Trilinos icon indicating copy to clipboard operation
Trilinos copied to clipboard

Tpetra&KokkosKernels: Debug mode checks on SpGEMM fail

Open cgcgcg opened this issue 1 year ago • 8 comments

@trilinos/kokkos-kernels @trilinos/tpetra

Bug Report

In debug builds Kokkos Kernels recently added checks that the input matrices are sorted. Some TPLs require that, but currently Tpetra SpGEMM cannot use them.

When computing A*B on multiple ranks, Tpetra imports B into the colMap of A. The resulting Bmerged is not necessarily sorted and hence triggers the assert in Kokkos Kernels.

One such example is the test PanzerMiniEM_MiniEM-BlockPrec_RefMaxwell_reuse_MPI_4. I verified that in this case both A and B are sorted, but Bmerged is not.

cgcgcg avatar Mar 10 '23 21:03 cgcgcg

Some TPLs require that, but currently Tpetra SpGEMM cannot use them.

@cgcgcg By this, you mean that Tpetra's SpGEMM is unable to take advantage of sorted indices?

jhux2 avatar Mar 10 '23 23:03 jhux2

It seems that whenever Tpetra does an SpGEMM, no matter what TPLs are enabled, we end up with the KokkosKernels implementation (due to wrong type for offsets). Kokkos Kernels does not require sorted indices, only some TPLs do.

cgcgcg avatar Mar 10 '23 23:03 cgcgcg

@jhux2 It's because Tpetra CrsMatrix uses offset = size_t for the local matrix type, but all 3 TPLs only work when offset = int (offset being the rowptrs element type).

I'm thinking of adding the code in Tpetra MatrixMatrix to convert the offsets to int explicitly so that the TPLs can be called (just for performance).

brian-kelley avatar Mar 10 '23 23:03 brian-kelley

It seems that whenever Tpetra does an SpGEMM, no matter what TPLs are enabled, we end up with the KokkosKernels implementation (due to wrong type for offsets).

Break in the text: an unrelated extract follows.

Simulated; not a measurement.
{"formula": "PrLuSe3", "space_group": "Cmcm", "property": "large polarons", "method": {"name": "r²SCAN+rVV10, by Fröhlich's model and Feynman's solution of it, from the band masses, the Born charges and the vibrations at Γ, with the response to a field in r²SCAN", "program": "our DFT code", "known_error": "In our tests on six simple semiconductors and halides, the electrons' coupling lay within 20% of the value that follows from measurements in five (listed by Devreese, arXiv:cond-mat/0004497) and was half of it in CuCl (whose measured phonon we took from memory), and holes, edges of d or f bands and compounds of Pb, Bi or Po weren't tested; none of those tests used our PAW files with 4f in the core."}, "notes": ["Spin–orbit coupling is left out. Where an edge is made of the levels of Se, other than s levels, it can change that carrier's mass severalfold, and the other values change with the mass.", "With 4f held in the core, the band edges are those of the other electrons, and the real crystal may have a 4f level between them.", "Masses are in electron masses, at the polar phonons' energy from each band edge, and α is the Fröhlich coupling. The model leaves out short-range forces, which can trap a carrier whatever its α.", "Here k is in the reciprocal vectors of the cell that is given.", "The remaining notes are on the crystal's structure and ground state.", "Pr is calculated as trivalent, with its 4f electrons held in the core, so their moment and levels are left out. Its PAW file is pslibrary's, regenerated with an added f projector that was set by agreement with VASP."], "caution": "Some of these results are doubtful; see the notes after them.", "values": {"electron_frohlich_coupling": 1.27, "electron_polaron_binding_meV": 32, "electron_polaron_mass_m_e": 0.71, "hole_frohlich_coupling": 1.29, "hole_polaron_binding_meV": 33, "hole_polaron_mass_m_e": 0.69, "mean_longitudinal_polar_phonon_meV": 25}, "structure": {"cell": {"a": 4.02, "b": 13.026, "c": 9.926}, "sites": [["Pr", "4c", 0, 0.2522, 0.25], ["Lu", "4a", 0, 0, 0], ["Se", "4c", 0, 0.9163, 0.25], ["Se", "8f", 0, 0.3573, 0.5613]], "relaxed_in": "r²SCAN+rVV10", "starting_structure": "a measured one from the Crystallography Open Database"}, "ground_state": {"method": "r²SCAN+rVV10", "program": "our DFT code", "energy_above_hull_meV_per_atom": 0, "magnetic_order_without_4f_moments": "none"}, "notes_on_the_results": {"notes": ["ε∞ is 7.79 and ε₀ is 17.4, and 1/ε∞ − 1/ε₀, as a mean over directions, is 0.0706. The longitudinal polar modes that screen most lie between 19 and 29 meV.", "Electrons, at the zone-boundary point k = (0, 1, 0): the conductivity mass is 0.56, and α uses ⟨√m⟩² = 0.58. Summed over the polar modes, α is 1.27, and with a mean phonon of 25 meV the length √(ħ/2mω) is 16.3 Å. The polaron is bound by 31.9 meV, and its mass is 0.71.", "Holes, at Γ: the conductivity mass is 0.52, and α uses ⟨√m⟩² = 0.60. Summed over the polar modes, α is 1.29, and with a mean phonon of 25 meV the length √(ħ/2mω) is 16.0 Å. The polaron is bound by 32.6 meV, and its mass is 0.69. With the band's anisotropy, the coupling is taken to add to the polaron's mass as α = 1.55 would in a round band. By direction and band, the masses run from about 0.26 to 1.1 or more, so one mass stands for them only roughly.", "With so narrow a calculated gap, ε∞ and a light band's mass can be far off, and the polarons' values with them.", "The remaining notes are on the crystal's structure and ground state.", "Learned potentials relaxed some other structures of this formula and put them higher, and DFT didn't calculate them, so one may still be lower.", "At its size, the gap in r²SCAN+rVV10 is typically 20 to 40% too narrow, by our tests, and can be under half the real one."]}, "run_times": {"this_property": ["Our DFT code, r²SCAN+rVV10 finite-difference Γ-point phonons with their ground state (10 atoms, 96 k-points): 5.5 min on 16 vCPUs (Intel Xeon).", "Our DFT code, r²SCAN DFPT permittivity and Born charges with their ground state (10 atoms, 96 k-points, 96-point k-mesh for the field's response in a reduced basis): 6.6 min on 16 vCPUs (Intel Xeon).", "Our DFT code, r²SCAN+rVV10 single point with band energies, 2 runs (10 atoms, 96 k-points, bands at 56 k-points): 13 to 16 s each on 16 vCPUs (Intel Xeon).", "Together these used 3.4 vCPU-hours."]}}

It's because Tpetra CrsMatrix uses offset = size_t for the local matrix type, but all 3 TPLs only work when offset = int (offset being the rowptrs element type).

@cgcgcg @brian-kelley Gotcha, makes sense.

jhux2 avatar Mar 10 '23 23:03 jhux2

@rppawlo Can you confirm that #11663 fixed this for EMPIRE?

cgcgcg avatar Mar 13 '23 16:03 cgcgcg

@cgcgcg - yes. This fixes the issues! Thanks!

rppawlo avatar Mar 13 '23 22:03 rppawlo

@brian-kelley I guess we can leave the issue open to track that something should still happen on the Tpetra side.

cgcgcg avatar Mar 13 '23 22:03 cgcgcg

This issue has had no activity for 365 days and is marked for closure. It will be closed after an additional 30 days of inactivity. If you would like to keep this issue open please add a comment and/or remove the MARKED_FOR_CLOSURE label. If this issue should be kept open even with no activity beyond the time limits you can add the label DO_NOT_AUTOCLOSE. If it is ok for this issue to be closed, feel free to go ahead and close it. Please do not add any comments or change any labels or otherwise touch this issue unless your intention is to reset the inactivity counter for an additional year.

github-actions[bot] avatar Mar 13 '24 12:03 github-actions[bot]

This issue was closed due to inactivity for 395 days.

github-actions[bot] avatar Apr 13 '24 12:04 github-actions[bot]